Overview

Introduction

The Understanding the Digital Forensics Profession and Investigations lab provides you with the instructions and devices to develop your hands on skills in the following topics.

  • Acquiring an Image of Evidence Media
  • Analyzing Your Digital Evidence
  • Hands-On Project 1-1
  • Hands-On Project 1-2
  • Hands-On Project 1-3
  • Hands-On Project 1-4
  • Hands-On Project 1-5
  • Hands-On Project 1-6

Exercise 1 - Acquiring an Image of Evidence Media

After you retrieve and secure the evidence, you’re ready to copy the evidence media and analyse the data. The first rule of digital forensics is to preserve the original evidence. Then conduct your analysis only on a copy of the data—the image of the original medium. Several vendors provide MS-DOS, Linux, and Windows acquisition tools. Windows tools, however, require a write-blocking device (discussed in Chapter 3) when acquiring data from FAT or NTFS file systems.
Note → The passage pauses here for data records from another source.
First-principles data

## orthorhombic Cd2GeO4 (space group Fddd)
r2SCAN results
nearest neighbours (Ge–O): 1.76 Å
nearest neighbours (Cd–O): 2.20 Å

## monoclinic BiCuRuO5 (space group C2/c)
r2SCAN results
nearest neighbours (Ru–O): 1.80 Å
nearest neighbours (Cu–O): 1.90 Å
nearest neighbours (Bi–O): 2.16 Å

## tetragonal Fr3PtH5 (space group P4/mbm)
r2SCAN+rVV10 results
nearest neighbours (Pt–H): 1.65 Å
nearest neighbours (Fr–H): 2.98 Å

## cubic BiCu3Mn4O12 (space group Im-3)
r2SCAN+U results
nearest neighbours (Mn–O): 1.93 Å
nearest neighbours (Cu–O): 1.96 Å
nearest neighbours (Bi–O): 2.57 Å

## orthorhombic RbFeCl4 (space group Pnma)
r2SCAN+U+rVV10 results
nearest neighbours (Fe–Cl): 2.20 Å
nearest neighbours (Rb–Cl): 3.28 Å

## orthorhombic La2Pd3Zn (space group Fmmm)
r2SCAN results
nearest neighbours (Pd–Zn): 2.50 Å
nearest neighbours (La–Pd): 3.13 Å

## hexagonal Er3BeCrS7 (space group P6_3)
r2SCAN results
nearest neighbours (Be–S): 2.10 Å
nearest neighbours (Cr–S): 2.39 Å
nearest neighbours (Er–S): 2.64 Å

## MnNi2RhN (space group P4/mmm)
r2SCAN results
nearest neighbours (Ni–N): 1.88 Å
nearest neighbours (Mn–N): 1.95 Å
nearest neighbours (Mn–Rh): 2.66 Å

## V3Cr2Au (space group P4/mmm)
r2SCAN results
nearest neighbours (V–Cr): 2.53 Å
nearest neighbours (V–Au): 2.76 Å

## Li4CuZnGa2 (space group P-4m2)
r2SCAN results
nearest neighbours (Cu–Ga): 2.57 Å
nearest neighbours (Li–Ga): 2.57 Å
nearest neighbours (Li–Li): 2.58 Å
nearest neighbours (Li–Zn): 2.64 Å

## orthorhombic FrZnMnF6 (space group Imma)
r2SCAN+U results
nearest neighbours (Mn–F): 1.87 Å
nearest neighbours (Zn–F): 1.94 Å
nearest neighbours (Fr–F): 3.10 Å

## Cs2IrTe3O12 (space group C2/m)
r2SCAN results
nearest neighbours (Te–O): 1.89 Å
nearest neighbours (Ir–O): 1.96 Å
nearest neighbours (Cs–O): 3.05 Å

## cubic CaAg4Au (space group F-43m)
r2SCAN results
nearest neighbours (Ag–Ag): 2.75 Å
nearest neighbours (Ag–Au): 3.23 Å
nearest neighbours (Ca–Ag): 3.23 Å

## hexagonal LaPdIn (space group P-62m)
r2SCAN results
nearest neighbours (Pd–In): 2.82 Å
nearest neighbours (La–Pd): 3.13 Å

## orthorhombic ordered InBr0.25Cl0.75 (space group Pmn2_1)
r2SCAN+rVV10 results
nearest neighbours (In–Cl): 2.82 Å
nearest neighbours (In–Br): 2.94 Å

## monoclinic Rb3PO4·7H2O (space group P2_1)
r2SCAN results
nearest neighbours (H–O): 0.97 Å
nearest neighbours (P–O): 1.54 Å
nearest neighbours (Rb–O): 2.80 Å

## Mn2Pd6Sb (space group C2/m)
r2SCAN results
nearest neighbours (Mn–Pd): 2.59 Å
nearest neighbours (Pd–Sb): 2.71 Å

## tetragonal CaAg8Al4 (space group I4/mmm)
r2SCAN results
nearest neighbours (Al–Al): 2.68 Å
nearest neighbours (Ag–Al): 2.69 Å
nearest neighbours (Ca–Ag): 3.20 Å

## triclinic Fe10O11 (space group P-1)
r2SCAN+U results
nearest neighbours (Fe–O): 2.02 Å

## tetragonal La2Ir3CuGa4 (space group P-4m2)
r2SCAN results
nearest neighbours (Cu–Ga): 2.49 Å
nearest neighbours (Ir–Ga): 2.49 Å
nearest neighbours (La–Ir): 3.26 Å

## RbNi2F6 (space group Fd-3m)
r2SCAN+U results
nearest neighbours (Ni–F): 1.92 Å
nearest neighbours (Rb–F): 3.06 Å

## orthorhombic V12MoSi3 (space group Pmmm)
r2SCAN results
nearest neighbours (V–V): 2.28 Å
nearest neighbours (V–Si): 2.59 Å
nearest neighbours (V–Mo): 2.63 Å

## Na2Ni(CO3)2 (space group R-3)
r2SCAN+U results
nearest neighbours (C–O): 1.29 Å
nearest neighbours (Ni–O): 2.07 Å
nearest neighbours (Na–O): 2.29 Å

## monoclinic Ni2IrCu2Zn2 (space group C2/m)
r2SCAN results
nearest neighbours (Cu–Zn): 2.53 Å
nearest neighbours (Ni–Ir): 2.53 Å

## rhombohedral Rb7N12Cl (space group R-3)
r2SCAN results
nearest neighbours (N–N): 1.17 Å
nearest neighbours (Rb–N): 2.95 Å
nearest neighbours (Rb–Cl): 3.34 Å

## tetragonal TiPtAu (space group P4/nmm)
r2SCAN results
nearest neighbours (Ti–Pt): 2.67 Å
nearest neighbours (Pt–Au): 2.74 Å

## C8H7Br3N2O3 (space group P-1)
r2SCAN+rVV10 results
nearest neighbours (H–O): 0.97 Å
nearest neighbours (H–N): 1.01 Å
nearest neighbours (C–H): 1.09 Å
nearest neighbours (C–O): 1.21 Å
nearest neighbours (C–N): 1.35 Å
nearest neighbours (C–C): 1.38 Å

## orthorhombic Ca4PdAg3 (space group Pmm2)
r2SCAN results
nearest neighbours (Pd–Ag): 2.80 Å
nearest neighbours (Ag–Ag): 2.81 Å
nearest neighbours (Ca–Pd): 3.03 Å
nearest neighbours (Ca–Ag): 3.10 Å

## YMg2Cu2 (space group I4/mmm)
r2SCAN results
nearest neighbours (Cu–Cu): 2.36 Å
nearest neighbours (Mg–Cu): 2.70 Å
nearest neighbours (Y–Cu): 3.10 Å

## hexagonal Mg14NbSb (space group P-6m2)
r2SCAN results
nearest neighbours (Mg–Nb): 3.06 Å
nearest neighbours (Mg–Mg): 3.08 Å
nearest neighbours (Mg–Sb): 3.14 Å

## orthorhombic Sr3Ni4As4 (space group Immm)
r2SCAN results
nearest neighbours (Ni–As): 2.31 Å
nearest neighbours (Sr–As): 3.11 Å
nearest neighbours (Sr–Ni): 3.14 Å

## La4GaTeSe2 (space group P2/m)
r2SCAN+rVV10 results
nearest neighbours (La–Se): 3.05 Å
nearest neighbours (La–Ga): 3.08 Å
nearest neighbours (La–Te): 3.19 Å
With r2SCAN+U+rVV10, we obtain for TlMnTiCl$_6$ (Cc, No. 9) an electron effective mass along b of 7.8 m0, an electron effective mass along a of 12 m0 and an electron mass parallel to the c-axis of 16 m0. With r2SCAN, we obtain for Sr$_2$PdAg (P2$_1$/m, No. 11) a stiffness coefficient c$_{46}$ of -0.2 GPa. With r2SCAN, we obtain for La$_4$Ni$_2$Zn$_3$ (P2/m, No. 10) a per-atom electron population of the occupied Zn(3d) states of 9.9 and a zinc 3d band centre (filled states only, Fermi level at zero) of -7.18 eV. With r2SCAN, we obtain for Sc$_6$RhAg (I4/mmm, No. 139) a distance between the nearest scandium and silver atoms of 2.86 Å, a distance between the nearest scandium and rhodium atoms of 2.86 Å and a nearest-neighbour Sc–Sc distance of 3.21 Å. Calculations on Y$_2$AgSn (Amm2, No. 38) with r2SCAN yield a distance between the nearest silver and tin atoms of 2.91 Å and a distance between the nearest yttrium and silver atoms of 3.11 Å. With r2SCAN, we obtain for Sr$_2$NiPt$_3$Sb$_4$ (P$\bar{4}$m2, No. 115) a 400–700 nm absorption cross section per volume of a sphere in water in the small-particle limit of 24 μm²/μm³ and a 700–1350 nm absorption cross section per volume of a sphere in water in the small-particle limit of 7.7 μm²/μm³. With r2SCAN, we obtain for Ti$_7$Zn$_3$ (C2/m, No. 12) a relative change in magnetic moment per unit volumetric strain, (dM/M)/(dV/V) of 2.60 and a B of 104 GPa. Calculations on NbNi$_4$Ru (F$\bar{4}$3m, No. 216) with r2SCAN yield a CIELAB lightness L* of 83, a CIELAB a* of 2, a colour coordinate b* of 0.00 and a C* (CIELAB color) of 2. Calculations on Ba3Rh2Bi4 (C2/m) with HSE06 yield a calculated band gap with SOC of 0.00 eV. With r2SCAN, we obtain for ScHfCoRu (F$\bar{4}$3m, No. 216) a formation energy per atom of -0.57 eV per atom. With r2SCAN with spin–orbit coupling, we obtain for KSn$_2$I$_5$ (I4/mcm, No. 140) an energy separation of the spin-split valence bands of 0.00 meV, a VB spin-splitting coefficient α of 0.00 eV Å, a spin-splitting energy ΔE (CB) of 0.00 meV and a CB spin-splitting coefficient α of 0.00 eV Å. Calculations on La$_2$Ir$_2$Ga (C2/c, No. 15) with r2SCAN yield a wavelength of the reflectance dip of 540 nm and a reflectivity at the dip of 47 %. With r2SCAN+U, we obtain for SrGe$_2$VO$_7$ (C2, No. 5) a V/N of 12.6 Å3/atom. With r2SCAN, we obtain for Cs$_2$PdTeO$_6$ (P$\bar{3}$m1, No. 164) a distance between the nearest tellurium and oxygen atoms of 1.95 Å, a distance between the nearest palladium and oxygen atoms of 2.03 Å and a distance between the nearest cesium and oxygen atoms of 3.26 Å. Calculations on Ba$_2$CuF$_6$ (Cmce, No. 64) with r2SCAN yield an electron mass parallel to the c-axis of 8.1 m0 and an electron effective mass along b of 9.3 m0. Calculations on ScRhAl$_2$ (Pnma, No. 62) with r2SCAN yield an ω$_p$ of 1.95 eV, an rms Fermi velocity ⟨v_F²⟩^(1/2) of 2.74 ×10⁵ m/s, a ρλ of 38.2 ×10⁻¹⁶ Ω m², a smallest principal plasma frequency of 1.27 eV, a highest plasma frequency ω$_p$ in any direction of 2.74 eV and an electrical resistivity times electron mean free path (ρ·λ) for transport along the best axis of 20.9 ×10⁻¹⁶ Ω m². With r2SCAN, we obtain for VCo$_2$Ni$_8$ (C2/m, No. 12) a mean Bader effective charge Q$_B$ of V of 1.16 e, a mean Bader effective charge Q$_B$ of Co of 0.18 e and a mean Bader effective charge Q$_B$ of Ni of -0.19 e. With r2SCAN, we obtain for MgTi$_3$Ir$_4$ (R$\bar{3}$m, No. 166) a DOS(E$_F$) (with SOC) of 0.79 per eV per atom and a cohesion energy calculated with SO coupling of 5.99 eV per atom. Calculations on BiPtSbO6 (P-31c) with r2SCAN yield a compression modulus of 154 GPa. Calculations on Y$_2$Ir$_2$Si$_2$C (C2/m, No. 12) with HSE06 yield a calculated VBM–CBM gap of 0.00 eV. With r2SCAN, we obtain for ZrRuPtIn (F-43m) a Zr 4d PDOS at E$_F$ (states/eV/Zr atom) of 0.39, a Ru 4d PDOS at E$_F$ (states/eV/Ru atom) of 0.46, a Pt 5d PDOS at E$_F$ (states/eV/Pt atom) of 0.31, an In 5s PDOS at E$_F$ (states/eV/In atom) of 0.032 and an In 5p PDOS at E$_F$ (states/eV/In atom) of 0.21. Calculations on KCdAs (P4/nmm) with r2SCAN+rVV10 yield a compression modulus of 33 GPa. With r2SCAN, we obtain for YTiFe10 (Pmmm) a nearest-neighbour Fe–Fe distance of 2.42 Å, a distance between the nearest titanium and iron atoms of 2.73 Å and a distance between the nearest yttrium and iron atoms of 2.92 Å. Calculations on Mg$_{14}$NiCu (Amm2, No. 38) with r2SCAN yield an absorptive part of the interband relative permittivity at 3 eV of 4.0 and an absorptive part of the interband relative permittivity at 5 eV of 1.0.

Exercise 2 - Analyzing Your Digital Evidence

When you analyze digital evidence, your job is to recover the data. If users have deleted or overwritten files on a disk, the disk contains deleted files and file fragments in addition to existing files. Remember that as files are deleted, the space they occupied becomes free space—meaning it can be used for new files that are saved or files that expand as data is added to them.

The files that were deleted are still on the disk until a new file is saved to the same physical location, overwriting the original file. In the meantime, those files can still be retrieved. Forensics tools such as ProDiscover Basic can retrieve deleted files for use as evidence.